Another counterproductive educrat "innovation" debunked
What have the graduate schools of education ever contirbuted to the learning of America's children? Do we really need "innovative" or "cutting edge" techniques to teach that which has been successfully passed from generation to generation for millenia? Why has per capita spending on public education nearly doubled in real dollars, while achievement has been tanking?
The Wall Street Journal today reports ($link) that
...a report to be released today, the National Council of Teachers of Mathematics, which represents 100,000 educators from prekindergarten through college, will give ammunition to traditionalists who believe schools should focus heavily and early on teaching such fundamentals as multiplication tables and long division.
The council's advice is striking because in 1989 it touched off the so—called math wars by promoting open—ended problem solving over drilling.
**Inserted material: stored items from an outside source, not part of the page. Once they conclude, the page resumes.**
{"compound": "Cs3SeO4H", "space_group": "P-43m", "method": "AM05", "volume [Å³/atom]": 25.9}
{"compound": "LiSc2In", "space_group": "Cmcm", "method": "PET-OMAD-S (machine-learned potential)", "volume [Å³/atom]": 20.9}
{"compound": "Fe3WSi2", "space_group": "P4/mmm", "method": "HSE03", "volume [Å³/atom]": 10.9}
{"compound": "Co2B", "space_group": "I4/mcm", "measured": "volume = 8.85 Å³/atom (diffraction)", "method": "CHGNet 0.3.0 (machine-learned potential)", "volume [Å³/atom]": 8.7}
{"compound": "Sc2GeS4", "space_group": "C2/m", "method": "r2SCAN meta-GGA", "volume [Å³/atom]": 21.6}
{"compound": "PbMgSe2", "space_group": "P-3m1", "method": "optB88-vdW", "volume [Å³/atom]": 25.9}
{"compound": "ordered AlP0.5Sb0.5", "space_group": "P3m1", "method": "TM", "volume [Å³/atom]": 24.3}
{"compound": "ZnTe", "space_group": "P6_422", "system": "-1.2% biaxial strain in the (11-20) plane", "measured": "unstrained ZnTe (F-43m): volume = 28.22 Å³/atom (diffraction)", "method": "BEEF-vdW", "volume [Å³/atom]": 27.0}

{"compound": "ordered Ge₀.₃Si₀.₇", "space_group": "#44", "system": "biaxially strained by -1.5% in the (001) plane", "method": "revTPSS", "calculated min. direct gap [eV]": 0.793}
{"compound": "Sn₅Te₄", "space_group": "#139", "method": "r2SCAN", "theoretical density [g/cc]": 5.813, "avg. NN distance r_NN [Å]": 3.137, "unit-cell parameter a [Å]": 12.58, "c-axis length [Å]": 3.988, "Sn-site bond distance averaged over the first neighbor shell [Å]": 3.340}
{"compound": "Sb₂FeGaO₆", "space_group": "#146", "system": "biaxially strained by -3% in the (0001) plane", "method": "PBE", "ε_zz (z normal to the (0001) plane) [%]": 0.414}
{"compound": "WReSe₄", "space_group": "#8", "system": "biaxially strained by -0.8% in the (100) plane", "method": "PBE+D3(BJ)", "cell volume per atom [Å^3/atom]": 19}
{"compound": "Li4CoZnIn2", "space_group": "R3m", "system": "-0.8% biaxial strain in the (10-10) plane", "method": "CHGNet 0.3.0 (machine-learned potential)", "E(ε) − E(0) [meV per atom]": 0.311, "average in-plane normal stress (+ tensile, − compressive) [GPa]": -0.415}
{"compound": "hexagonal rhenium diboride", "space_group": "#194", "system": "+2% [11̄00] uniaxial strain", "observed": "unstrained ReB2 (P63/mmc): density = 12.7 g/cm³; unstrained ReB2 (hexagonal, P63/mmc): a = 2.9, c = 7.478 Å (powder)", "method": "PBEsol", "unit-cell parameter a [Å]": 2.936, "c-axis length [Å]": 7.449, "theoretical density [g/cc]": 12.57, "avg. NN distance r_NN [Å]": 1.960, "minimum first-shell distance around Re [Å]": 2.223, "longest Re–X distance (X = first-shell neighbor) [Å]": 2.265}
{"compound": "FePtNi₂", "space_group": "#25", "system": "biaxially strained by -3% in the (001) plane", "method": "PBE", "cell volume per atom [Å^3/atom]": 12}
{"compound": "ordered In₀.₇₅Ga₀.₂₅P", "space_group": "#47", "method": "r2SCAN", "mean density of states in a window of roughly ±0.2 eV centred on E_F [states/eV per atom]": 0.338}
{"compound": "SrAl2TiO6", "space_group": "I-42m", "method": "PBEsol", "direction-averaged hole mass m_h (harmonic mean) [m_e]": 1.004}
{"compound": "copper(I) selenide (Cu₂Se)", "space_group": "#224", "observed": "Cu2Se (phase not stated): hole mass = 0.5 m_e (300 K, approximate)", "method": "PBE", "remark": "doubtful", "direction-averaged hole mass m_h (harmonic mean) [m_e]": 0.834}
{"compound": "A15 niobium-tin", "method": "r2SCAN", "mean density of states in a window of roughly ±0.2 eV centred on E_F [states/eV per atom]": 1.387}
{"compound": "ZrSnS4", "system": "sheet", "method": "LDA", "E_vac − E_VBM [eV]": 6.6}
{"compound": "akimotoite (MgSiO3)", "space_group": "R-3", "observed": "volume = 8.75 Å³/atom (diffraction)", "method": "LDA", "cell volume per atom [Å^3/atom]": 9}
{"compound": "ordered CuCl₀.₅I₀.₅", "space_group": "#166", "method": "GFN1-xTB (tight binding)", "K_0 [GPa]": 74}
{"compound": "Cr₂VWMn₄", "space_group": "#166", "system": "biaxially strained by +2.25% in the (0001) plane", "method": "revPBE", "mean density of states in a window of roughly ±0.2 eV centred on E_F [states/eV per atom]": 1.365}
{"compound": "ordered ZnGa₀.₅Al₁.₅O₄", "space_group": "#8", "method": "LDA", "remark": "doubtful: it includes the strain energy of another functional's geometry", "formation energy from the elements [eV per atom]": -2.7}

Simulation summary

- AcRh2Sn2 [P4/nmm], (101) surface: DFT (r2SCAN) γ_surf 1.1 J m-2
- InCr(BO3)2 [R-3]: DFT (r2SCAN) volume per atom 10 Å³ per atom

Calculated properties

CeBr3 [P63/m]; DFT (r2SCAN); density 5.07 g/cm³; energy above competing phases -208 meV/atom; cohesive energy 4.20 eV/atom; vs experimental value: density 5.18 g/cm³ (hexagonal, 298 K)
Cu7S9Sb2 [C2, No. 5]; DFT (PBE); formation energy -0.23 eV per atom
SrRuRhAs2 (strontium ruthenium rhodium arsenide) [I-4m2, No. 119]; DFT (r2SCAN); volume 20.1 Å³ per atom
Gd2Pd2Pt5 intermetallic [C2, No. 5]; DFT (r2SCAN); magnetic moment 1.57 μB per atom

When PtSn3Se4S4 [R-3m] is calculated with r2SCAN+rVV10, the B0 is 37 GPa.

When Na2Zn11Al6 [R-3m] is calculated with GGA-PBEsol, the B0 is 66 GPa.

We ran r²SCAN on NaSb3Te2 [P-3m1] and found that its B0 is 37 GPa.

When Fe2Ga3N5 [I-4m2] is calculated with r²SCAN, the B0 is 187 GPa.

First-principles data

Sc13S16 [R-3m] was studied in r²SCAN, where its average volume per atom equals 19.8 Å³ per atom.

Ba13LaAcSn13O42 [#1] was studied in B3LYP, where its volumetric mass density equals 6.97 g/cm³ and its decomposition energy ΔEd (compound minus competing phases) equals 11 meV/atom.

GaNHF [#164] was studied in HSE06+D3, where its formation energy equals -1.07 eV atom⁻¹.

Within HSE, NaLiCaSiTe4 [#11] is found to have a theoretical electronic band gap of 1.63 eV.

KFe12Sn3Sb3 [#189] was studied in r²SCAN, where its K0 equals 65 GPa.

Be on B's site in Ba3In(BO3)3 [R-3] was studied in the study of a defect (r2SCAN, against HSE06's band edges), where its formation energy of the dopant with the Fermi level at midgap equals 0.35 eV.

Within r²SCAN, ordered Ge0.75Si0.25 [#156] is found to have a magnetization M of 0.00 μ_B/atom.

Within r²SCAN, LaCo8NiSi4 [I4/mcm] is found to have a modulus of rigidity (G) of 76 GPa and a Young's modulus (Y) of 202 GPa.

Calculated properties

When a hydroxyl's O at interstitial H (charge +1) in am-Ga2O3 is calculated with r2SCAN with half a core hole (remark: such values missed their lab check; a learned potential made the glass; some sites include a lasting rearrangement of the glass), the centroid of the O K-edge absorption (over 528 to 548 eV, with 1 eV broadening, calibrated to ZnO's measured peak, highest of 16 sites) is 540.85 eV, the scatter (1σ) of the centroid of the O K-edge absorption (over 16 sites) is 0.20 eV, the shift of the onset of the O K-edge absorption (relative to the same atom without the defect, mean over 16 sites) is 1.83 eV, the shift of the onset of the O K-edge absorption (relative to the same atom without the defect, lowest of 16 sites) is 0.85 eV, the shift of the onset of the O K-edge absorption (relative to the same atom without the defect, highest of 16 sites) is 3.05 eV and the scatter (1σ) of the shift of the onset of the O K-edge absorption (over 16 sites) is 0.49 eV.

Simulation summary

HSE06@PBE gives MgCd2SeTe2 (P3m1, #156) a calculated band gap of 1.15 eV.

PBE0@PBE predicts that MoSTe (Cm, #8) has a calculated band gap of 1.73 eV.

rSCAN predicts that the (1 0 0) face of ZnHg2Cd2S5 (Imm2, #44) (4.1 Å film) has a calculated band gap of 1.95 eV.

PBE0+D3(BJ) predicts that the (0 1 0) face of GeSiO4 (P21/c, #14) (8.7 Å film) has a calculated band gap of 5.42 eV.

DFT-r2SCAN gives the (001) surface of Ni3Sn2 (Pnma) (12.3 Å film) a calculated band gap of 0.00 eV.

DFT-HSE06 predicts that SnSiGeO6 (P1, #1) has a calculated band gap of 4.82 eV.

DFT-PBE predicts that the (11-20) surface of CrN (P-6m2) (5.3 Å film) (remark: doubtful) has a calculated band gap of 0.00 eV.

DFT (LDA) predicts that the (1 0 0) face of Zn3SSe2 (Cmc21, #36) (17.6 Å film) has a calculated band gap of 1.73 eV.

DFT-PBE predicts that AlYO3 (R-3c, #167) has a calculated band gap of 5.06 eV.

HSE06@PBE predicts that Al8GaInP10 (Pm, #6) has a calculated band gap of 2.08 eV.

Experiment gives CuAgS (room-temperature orthorhombic (beta), Cmc21) a band gap of 1.25 eV (powder, 300 K, diffuse reflectance). vdW-DF-cx gives CuAgS (Cmcm, #63) a calculated band gap of 0.33 eV.

DFT (LDA) gives the (100) surface of GeSi5 (Imm2) (7.8 Å film, hydrogen-capped) a calculated band gap of 1.09 eV.

In experiments on HfO2 (phase not stated), the band gap is 6.0 eV (gate dielectric). DFT-HSE06 predicts that the (0 0 1) face of anatase HfO2 (I41/amd, #141) (13.2 Å film) has a calculated band gap of 5.04 eV.

DFT-r2SCAN predicts that the (0 0 1) face of FeB-type NiY (13.5 Å film) has a calculated band gap of 0.00 eV.

SCAN predicts that SnTi3O8 (P3m1, #156) has a calculated band gap of 3.98 eV.

PBE0+D3(BJ)-ATM predicts that Cu2SO4 (Fddd, #70) has a calculated band gap of 3.78 eV.

Experimentally, Bi2Te2Se (R-3m) has a band gap of 0.3 eV (n-type). HSE06@PBE predicts that a free-standing 2D crystal of Bi2Te2Se (R-3m, #166) (3 layers) has a calculated band gap of 0.61 eV.

revPBE+D3(BJ)+SOC gives Ge3Si (Cm) a calculated band gap of 0.38 eV.

rev-vdW-DF2 gives TiHf3S8 (P2/m, #10) a calculated band gap of 0.33 eV.

HSE06@PBE gives Al2TeSe (R3m, #160) a calculated band gap of 1.42 eV.

DFT-PBE predicts that a (001)-oriented slab of SiO2 (about 9 Å thick, with S for the outermost O) has a calculated band gap of 2.93 eV.

Measurements on bulk PtLaGe (tI12 (LaPtSi type), I41md) find a band gap of 0 eV (a metal, no gap). DFT-PBEsol predicts that the (1 1 0) face of PtLaGe (I41md, #109) (7.6 Å film) has a calculated band gap of 0.00 eV.

DFT-PBEsol predicts that Hg4SeS3 (P-43m) has a calculated band gap of 0.00 eV.

Experimentally, WSSe (P3m1) has an optical gap of 1.89 eV (film, 1 layer, 4 K, reflectance contrast and photoluminescence). HSE06@PBE predicts that a sheet of WSSe (P-3m1) (4 layers) has a calculated band gap of 1.30 eV.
Computed values

We ran r2SCAN+rVV10 on the reaction Si-CH3 + H2O → Si-OH + CH4 of one molecule with one Si-CH3 bond in hydrogenated amorphous silicon carbonitride (a-SiCN:H, 39 at.% H, Si36N22C28H54 cell) (at one 1.86 Å bond picked as typical, with the attacked Si bonded to 2 N and 2 C, and the leaving C to 3 H and 1 Si at angles of 110°, 110° and 113° to the bond) (remark: this method missed its lab check on reaction energies; the glass is a bond-switching model) and found that its G(products) − G(reactants) at 25 °C with the by-product in the gas phase and each gas at 1 bar is -1.15 eV, its G(products) − G(reactants) at 400 °C with the by-product in the gas phase and each gas at 1 bar is -1.10 eV and its G(products) − G(reactants) at 900 °C with the by-product in the gas phase and each gas at 1 bar is -1.01 eV.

a learned potential predicts that amorphous Ge28Si20Te52 has a dens. of 4.688 g/cc, a number density n of 30.583 atoms/nm³ and a ⟨CN⟩ of 2.998.
r²SCAN predicts that Se incorporated on the N site in non-crystalline Si₄₂.₈₆N₅₇.₁₄ (at.%) (site average) (remark: the same calculation in HSE06 failed its lab check in oxides; a learned potential made the glass) has a (+/2+) level relative to the valence band maximum of -0.31 eV, a (0/+) level relative to the valence band maximum of 1.68 eV, a (−/0) level relative to the valence band maximum of 1.85 eV and a (−/+) level relative to the valence band maximum of 1.76 eV.
r²SCAN+rVV10 predicts that amorphous Al64Si24Zr12 oxide (remark: a learned potential made the glass) has a dens. of 3.257 g/cc, an E of 124.493 GPa, an average number of nearest neighbors per cation of 4.600, an average bond length d_avg of 1.819 Å and a formation energy per atom of -3.186 eV per atom.
r²SCAN+rVV10 predicts that non-crystalline (B₂O₃)₀.₄₀₈(TiO₂)₀.₄(Al₂O₃)₀.₁₉₂ (remark: a learned potential made the glass) has a dens. of 2.735 g/cc, an E of 78.881 GPa, an average number of nearest neighbors per cation of 3.955, an average bond length d_avg of 1.668 Å and a formation energy per atom of -2.873 eV per atom.
r²SCAN+rVV10 predicts that non-crystalline (In₂O₃)₀.₅₃₇(ZnO)₀.₂₆(Ga₂O₃)₀.₀₈₉(SnO₂)₀.₁₁₄ (remark: a learned potential made the glass) has a harmonic lattice specific heat C_V at 100 K of 0.175 J g⁻¹ K⁻¹, a harmonic lattice specific heat C_V at 150 K of 0.253 J g⁻¹ K⁻¹, a harmonic lattice specific heat C_V at 200 K of 0.312 J g⁻¹ K⁻¹, a harmonic lattice specific heat C_V at 250 K of 0.355 J g⁻¹ K⁻¹, a harmonic lattice specific heat C_V at 300 K of 0.386 J g⁻¹ K⁻¹ and a harmonic lattice specific heat C_V at 400 K of 0.423 J g⁻¹ K⁻¹.
r²SCAN+rVV10 gives non-crystalline (Al₂O₃)₀.₆(Y₂O₃)₀.₄ (remark: a learned potential made the glass) an ε_∞ of 3.24 and a static dielectric constant ε_0 of 12.6.
r²SCAN+rVV10 gives non-crystalline (Al₂O₃)₀.₈₅₂(ZrO₂)₀.₁₄₈ (remark: a learned potential made the glass) a harmonic lattice specific heat C_V at 500 K of 0.933 J g⁻¹ K⁻¹ and a harmonic lattice specific heat C_V at 600 K of 0.982 J g⁻¹ K⁻¹.
r²SCAN+rVV10 gives non-crystalline Si₀.₆₂Ca₀.₃₈O₁.₁₃₈N₀.₃₂₁ (remark: a learned potential made the glass) a harmonic lattice specific heat C_V at 500 K of 0.910 J g⁻¹ K⁻¹ and a harmonic lattice specific heat C_V at 600 K of 0.960 J g⁻¹ K⁻¹.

First-principles data

When CaAgAuGa₂ in Imm2, No. 44 is calculated with r²SCAN, the Im ε_inter at ħω = 0.5 eV is 35, the Im ε_inter at ħω = 0.75 eV is 39, the Im ε_inter at ħω = 1 eV is 24, the Im ε_inter at ħω = 1.25 eV is 16, the Im ε_inter at ħω = 1.5 eV is 18 and the Im ε_inter at ħω = 2 eV is 20.
We ran r²SCAN on SrIr2Zn3 in Cmcm and found that its Im ε_inter at ħω = 0.5 eV is 75, its Im ε_inter at ħω = 0.75 eV is 51, its Im ε_inter at ħω = 1 eV is 30, its Im ε_inter at ħω = 1.25 eV is 17, its Im ε_inter at ħω = 1.5 eV is 14 and its Im ε_inter at ħω = 2 eV is 13.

Compound & Space group & System & Functional & Remark & Vacuum work function [eV] & experiment \\
\hline
AlSn₄(001) slab & Ccce, #68 & 6.6 Å film & HSE06 & - & 4.15 & - \\
Sc₅Co(100) slab & C2/m, #12 & 10.1 Å film & HSE06 & - & 3.17 & - \\
RuNi₂Cu₂Al₅ & - & (110)-oriented slab, about 8 Å thick (on the ordered crystal's own axes), with Ti for the outermost Al & r2SCAN & - & 4.26 & - \\
RuNi(112̄0) slab & P3m1, #156 & 6.6 Å film & r2SCAN & - & 4.52 & - \\
MgSc₄Al₅(110) slab & P4/mmm, #123 & 8.9 Å film & MVS & - & 3.75 & - \\
SrFe₂NAs(100) slab & Cmcm, #63 & 3.9 Å film & r2SCAN & - & 3.17 & - \\
FePt₂Ni₆(100) slab & C2/m, #12 & 7.7 Å film & optPBE-vdW & - & 4.93 & - \\
ZrIr₂Si(001) slab & Cmcm, #63 & 13.8 Å film & r2SCAN+SOC & - & 4.50 & - \\
body-centered cubic sodium(111) slab & - & 19.3 Å film & PBEsol & - & 2.66 & Na (bcc, Im-3m): work function = 2.75 eV \\
Au₅Sn(101̄0) slab & R32, #155 & 5.9 Å film & r2SCAN & - & 4.79 & - \\
BaPdInGa & R3m & (11-20) surface, 8.9 Å film & rMS-RPBEl & - & 2.96 & - \\
Pd2AgSn2 & P-3m1 & (10-10) surface, 11.8 Å film & LDA & - & 4.87 & - \\
TaNb₂W₃(110) slab & P4/mmm, #123 & 4.5 Å film & LDA & - & 4.43 & - \\
PrCu₉Cd₂(100) slab & P4/mbm, #127 & 8.3 Å film & vdW-DF2 & - & 4.75 & - \\
NbMnCoGa & - & (110)-oriented slab, about 10 Å thick & r2SCAN & doubtful & 4.49 & - \\
Ba₂Ga₃Si(112̄0) slab & P6̄m2, #187 & 4.3 Å film & BLYP & - & 2.04 & - \\
Fe₈Zn(110) slab & I4/mmm, #139 & 11.9 Å film & PBEsol & - & 4.92 & - \\
MgLaPd2Al & P4/nmm & (100) surface, 8.5 Å film & HISS & - & 3.62 & - \\
Co3PtNi2 & I41/amd & (001) surface, 5.3 Å film & SOGGA & - & 4.74 & - \\
Mg₂Tl(101̄0) slab & P6̄2m, #189 & 21.1 Å film & HSEsol & - & 3.89 & - \\
IrRhZnAl(110) slab & F4̄3m, #216 & 4.2 Å film & OFR2 & - & 4.83 & - \\
DyIr₂Si₂(100) slab & I4/mmm, #139 & 8.1 Å film & PBEsol & - & 4.36 & - \\
Sr₄Mg₃Zn₂(110) slab & C2/m, #12 & 8.5 Å film & r2SCAN & - & 2.58 & - \\
ScHfIr₂ & - & (100)-oriented slab, about 9 Å thick ({110} on the underlying cubic axes), with Pt for the outermost Ir & LDA & - & 4.19 & - \\
BaCaZnIn(110) slab & F4̄3m, #216 & 13.9 Å film & BEEF-vdW & - & 3.12 & - \\
Pb₃Sn₂Se₅(112̄0) slab & R3̄m, #166 & 6.4 Å film & PBEsol & - & 4.16 & - \\
Fe₃PtNi₂(100) slab & Pmma, #51 & 7.3 Å film & PBEsol & - & 4.87 & - \\
Ta₅W₃(110) slab & P4/mmm, #123 & 4.6 Å film & r2SCAN & - & 4.66 & - \\
MgAgBi & - & (110)-oriented slab, about 12 Å thick & HSE06 & - & 4.09 & - \\
BaPtZnIn(112̄0) slab & R3m, #160 & 4.5 Å film & vdW-DF3-opt2 & - & 3.03 & - \\
CoNiZn₂(110) slab & Fm3̄m, #225 & 8.0 Å film & BEEF-vdW & - & 4.67 & - \\
SrCaAuZn & Amm2 & (010) surface, 8.6 Å film & PBEsol & - & 3.05 & - \\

DFT results

monoclinic Ge2SSe [P21/m]; rev-vdW-DF2; hole conductivity effective mass (directional harmonic mean) 0.469 m_0
AlSb (aluminum antimonide), +1.6% biaxial strain parallel to (001); PBE0@PBE; calculated min. direct gap 2.625 eV; vs observed: unstrained AlSb (zincblende, F-43m): smallest direct gap = 2.39 eV (at zone centre, extrapolated to 0 K)
ScZn2Te3Cl [P-6m2]; DFT (PBEsol); volume 23.2 A^3/atom
Pb3ZrTi2O9 [P-3m1]; SevenNet-l3i5 (machine-learned potential); modulus of rigidity (Hill average) 68.78 GPa; Young's modulus E in the Hill approximation 171.2 GPa; single-crystal elastic constant C11 220.2 GPa; single-crystal elastic constant C12 73.14 GPa; single-crystal elastic constant C13 60.59 GPa; single-crystal elastic constant C33 182.6 GPa
LuAlO3 [Imma]; DFT (r2SCAN); calculated E_gap 5.17 eV
monoclinic Ga3In3N4As2 [Cm], +3% biaxial strain parallel to (001); DFT (PBEsol); volume 17.4 A^3/atom
trigonal AlInN2 [P3m1], +0.5% biaxial strain parallel to (0001); GW (G0W0 from PBE); calculated min. direct gap 1.528 eV; vs observed: Al0.5In0.5N (alloy, wurtzite, P63mc): optical gap = 2.56 eV (film, sputtered on sapphire, degenerate n-type 10^20-10^21 cm-3, Burstein-Moss shifted)
monoclinic Al2CuRh [P2/m]; DFT (r2SCAN) (remark: doubtful: it includes the strain energy of another functional's geometry); formation enthalpy -0.48 eV atom⁻¹
tetragonal Zr3GeO8 [I-42m], -0.8% biaxial strain parallel to (001); DFT (PBE); volume 11.1 A^3/atom; vs observed: unstrained Zr3GeO8 (I-42m): volume = 10.91 Å³/atom (diffraction)
trigonal ZnCdS2 [P3m1], uniaxial [0001] strain of +2%; PET-OMAD-S (machine-learned potential); volume 22.1 A^3/atom
HfZr2TiO8 [I-42m], -2% biaxial strain in the (110) plane; DFT (r2SCAN); volume 10.8 A^3/atom
orthorhombic SiS2 [Ibam], +0.8% biaxial strain in the (001) plane; PBE+D3(BJ); lowest zone-centre optic mode frequency (negative when imaginary) 79.11 1/cm; mean high-frequency relative permittivity 4.191; polarization-averaged long-wavelength refractive index 2.047
monoclinic Zn4HfSrSb4 [P2/m]; MACE-MPA-0 (machine-learned potential) (remark: doubtful: it relaxed to a cell whose proportions differ from the given one's by over 8%); bulk modulus B 46 GPa
orthorhombic Sn2GeSi [Pmm2]; GFN1-xTB (tight binding) (remark: without LO-TO splitting); top zone-centre optical mode 345 1/cm
alpha′-InAg3, 5 GPa; SCAN (remark: doubtful); DOS near E_F (about ±0.2 eV) 0.266 states/eV per atom
B5P3As2 [R3m], -1.5% uniaxial strain along [0001]; GFN1-xTB (tight binding); calculated E_gap 1.63 eV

Back then, it recommended that students as young as those in kindergarten use calculators in class.
Those recommendations horrified many educators, especially college math professors alarmed by a rising tide of freshmen needing remediation. The council's 1989 report influenced textbooks and led to what are commonly called "reform math" programs, which are used in school systems across the country.
The new approach puzzled many parents. For example, to solve a basic division problem, 120 divided by 40, students might cross off groups of circles to "discover" that the answer was three.
America's government schools have been prey to all sorts of fads in part because such changes require budgets, experts, and release time for teachers, all of which have the effect of creating more jobs for educrats, more bureaucracies with highly paid administrators, and ultimately more union members.